It was a weekday and the daddy sported jeans and a two-day stubble – a clear sign that his work was probably non-professional. And judging by his mate’s casual dress, she too (if employed) was blue collar. They appeared to be of modest financial means. But they seemed happy enough to me. After a few moments, the man saw that he was in my way and apologized. I replied that it was “no problem.” I often utter that phrase reflexively, not really meaning it. This time, I was grateful for the interruption.
After I had finished shopping, I headed for the checkout. When it was my turn, I placed my items on the conveyor belt. The clerk asked if I had a preferred shopper card. My answer was “no.” As she began to scan my purchases, the older woman behind me reached over and swiped her own discount card through the reader for me, saying as she did so, “Hon, no one should have to pay full price.”

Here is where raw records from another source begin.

Calculated properties

potassium copper niobium sulfide K2CuNbS4 (Fddd) / BLYP / calculated Eg (direct): 2.10 eV
Gd(NO3)(OH)2 (P21), structure relaxed with r2SCAN+rVV10 / r2SCAN0 / calculated Eg (direct): 6.71 eV
cooperite (PtS), using the r²SCAN-relaxed structure / G0W0 from r2SCAN / calculated Eg (direct): 1.46 eV [lab value: optical gap = 1.4 eV (at an unstated temperature, by diffuse reflectance)]
rutile ZnF2 (P42/mnm) / HSE06+D3 / calculated Eg (direct): 6.17 eV [lab value: band gap = 7.0 eV]
K3NaSn3Se8 (P4/nbm) / r2SCAN0 / calculated Eg (direct): 3.44 eV
scheelite-type SrMoO4 / HSE06+D3 / calculated Eg (direct): 5.40 eV
benitoite-type BaTiSi3O9 / r2SCANh / calculated Eg (direct): 4.72 eV
olivine Co2SiO4 / PBE0 / calculated Eg (direct): 4.99 eV
Fe2BP3O12 (P63/m) / vdW-DF-cx / calculated Eg (direct): 1.33 eV
K2Si2O5 (Cc) / r2SCANh / calculated Eg (direct): 5.96 eV
barium terbium niobium oxide Ba2TbNbO6 (I4/m) / DFT (r2SCAN) (remark: 4f levels left out) / calculated Eg (direct): 3.61 eV
Ag2Nb(S2)(P2S6) (Pnma) / BLYP / calculated Eg (direct): 1.66 eV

protoenstatite (MgSiO3), (001) facet; r2SCAN; surface energy 1.29 J/m²
MnPt (P4/mmm); r2SCAN; net moment 0.00 μB per atom
trigonal Nb4C3Br2 (#164); vdW-DF3-opt2; volume 14.7 Å³ per atom
Os2TiAl (Fm-3m); r²SCAN, with independent particles; film's extinction coefficient k at 365 nm 3.45; film's refractive index n at 365 nm 4.34
orthorhombic NaGe3P3 (#26); r²SCAN+rVV10; net moment 0.00 μB per atom
BaCdOS (P63mc); r²SCAN for the defects, against the other code's G0W0 band edges; p-type doping limit above G0W0's valence-band top 1.69 eV; n-type doping limit below G0W0's conduction-band bottom -0.52 eV
chalcopyrite LiInTe2 (I-42d); Meep, on r²SCAN+rVV10 with the gap of HSE06; wire-grid extinction ratio at 248 nm 42.5 dB; wire-grid transmittance at 248 nm 43 %
tetragonal LiZn2GeO4 (#121); PBEsol with the coupling to phonons; Sommerfeld coefficient γ 4.80 mJ/(mol K²)
verbeekite (PdSe2); HSE06; volume 21.2 Å³ per atom [expt.: PdSe2 (Pbca): volume = 21.20 Å³/atom (diffraction)]
AlSiCN (Pmn21); r2SCAN; net moment 0.00 μB per atom
AlMo3O8 (P-1), (001) surface; r2SCAN; work function 3.87 eV
CaSiN2 (I-42d); r2SCAN; net moment 0.00 μB per atom
orthorhombic VF2 (#62); r²SCAN+U; net moment 0.00 μB per atom
tetragonal Ca2AlTaN4(101) surface (#82); r2SCAN (remark: may be polar); surface energy 1.46 J/m²
WRuB4 (P-6m2); r2SCAN; depth of absorption at 30.4 nm by TDDFT 26.0 nm; depth of absorption at 58.4 nm by TDDFT 5.8 nm; reflectance at 30.4 nm by TDDFT 0.75 %; reflectance at 58.4 nm by TDDFT 45.0 %
rhombohedral Mg2Cu3Ge (#166); r2SCAN; bulk modulus 102 GPa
First-principles data

When Fe-site Rh (Rh_Fe) in CoFe intermetallic (space group Pm3̄m) (1 in 16) is calculated with PBEsol+DMFT, the largest lasting magnetic moment of any d shell in the paramagnetic regime is 2.354 μ_B and the largest equal-time local magnetic moment of any d shell is 2.640 μ_B.
When Se-site Sb (Sb_Se) (site 2 of 5) in Cd4 Se5 Te1 Zn2 (space group P3m1) (1 in 15) is calculated with CAM-B3LYP, the calculated energy gap between occupied and unoccupied states is 0.000 eV.
We ran r²SCAN+rVV10 on thallium indium sulfide (Tl₅InS₄) (space group C2/m) and found that its mean interlayer distance is 8.420 angstrom.
When a neutral missing Mg atom (v_Mg) (next to 4 Mg and 4 Zr) in Mg₂ZrRh intermetallic (space group F4̄3m) (32-atom cell, from the pure elements) is calculated with HSE06 hybrid DFT (remark: doubtful: it includes the strain energy of another functional's geometry), the formation energy E_f is -1.62 eV.
We ran HSE06 hybrid DFT on Sb-site Te (Te_Sb) (site 4 of 4) in indium aluminum antimonide (In₃AlSb₄) (space group R3m) (1 in 16) and found that its calculated widest gap in the density of states around EF is 0.502 eV and its calculated energy gap between occupied and unoccupied states is 0.000 eV.
We ran HSE06 hybrid DFT on Fe2AgAl3 (space group P4/mmm) and found that its mean density of states in a window of roughly ±0.2 eV centred on EF is 0.300 states/eV per atom, its spin polarization ratio near the Fermi energy is -47.91 % and its largest atomic spin magnetic moment is 0.600 μ_B.
When iridium silicide (Ir₂Si) (space group Pnma) is calculated with HSEsol, the mean density of states in a window of roughly ±0.4 eV centred on EF is 0.313 states/eV per atom.
We ran WC on K2 O6 Si2 Zn1 (space group C222₁) and found that its calculated widest gap in the density of states around EF is 4.198 eV and its calculated energy gap between occupied and unoccupied states is 4.198 eV.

DFT results

Crystal; Space group; Functional; Volume [Å³ per atom]
La8Au6LiCu; Fmm2; PBEsol; 26.3
EuZnSbF; P4/nmm; SevenNet-0 (machine-learned potential); 21.5
Ni2SiGe; P2_1; PET-OMat-S (machine-learned potential); 12.3
YTaN2O; Ima2; vdW-DF2; 13.3
CoPdNi4B2; Pm; PBEsol; 9.6
MgNb2S4; Pnnm; PBEsol; 17.6
Ni4Au; C2/m; r2SCAN; 12.0
In3GaAl3N7; Cm; PET-OMAD-S (machine-learned potential); 12.6
Cd2Hg2ZnS5; Cm; r2SCAN; 24.4
Sr5TaSb3O15; P3m1; HSE06; 13.3
HfZrWIr; F-43m; r²SCAN+SOC; 17.8
Sc3Au4; I4/mmm; r2SCAN; 19.4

Then there was the African-American couple I encountered at Pipestem State Park. They were entering a primitive Homestead House (set up as a kind of small museum) just as I was exiting it. As I passed them, I remarked that the place was tiny. The woman began singing: “Let me tell you a story ‘bout a man named Jed, a poor mountaineer barely kept his family fed…” She smiled and said that the house reminded her of the one in featured in The Beverly Hillbillies. She said it used to be her favorite television show. She paused for a moment and added, “It still is!”
I was taken aback. I wondered if the woman was pulling my leg. I couldn’t imagine a person from back home in Greater Cleveland, for example (black or white), making a similar claim. Most urban residents today find that old program to be quaint at best, and over-the-top hokey (that is, insulting to country folks) at worst. But a few more moments of pleasant conversation, her half carried out in a lyrical twang, convinced me that she was sincere.
Her speech pattern jogged my memory. It reminded me that when blacks converse in diverse locations in America, as well as in faraway places like England and Australia, they employ the same regional accents as do people of other races. Experiencing that phenomenon always serves as a small reminder to me that, everywhere, people are people. That when placed in similar circumstances, they all act pretty much the same.
Considering his many false impressions of small-town Americans, it is a lesson that Barack Obama seems yet to learn.
The man I observed in the grocery store in Hinton, West Virginia probably owns a shotgun. And he, his wife, and their child probably attend church now and then too. But I can assure Barack Obama, they aren’t “bitter.” Neither are the black folks I met in the park. And none among them has antipathy for people who don’t look (or talk) like them.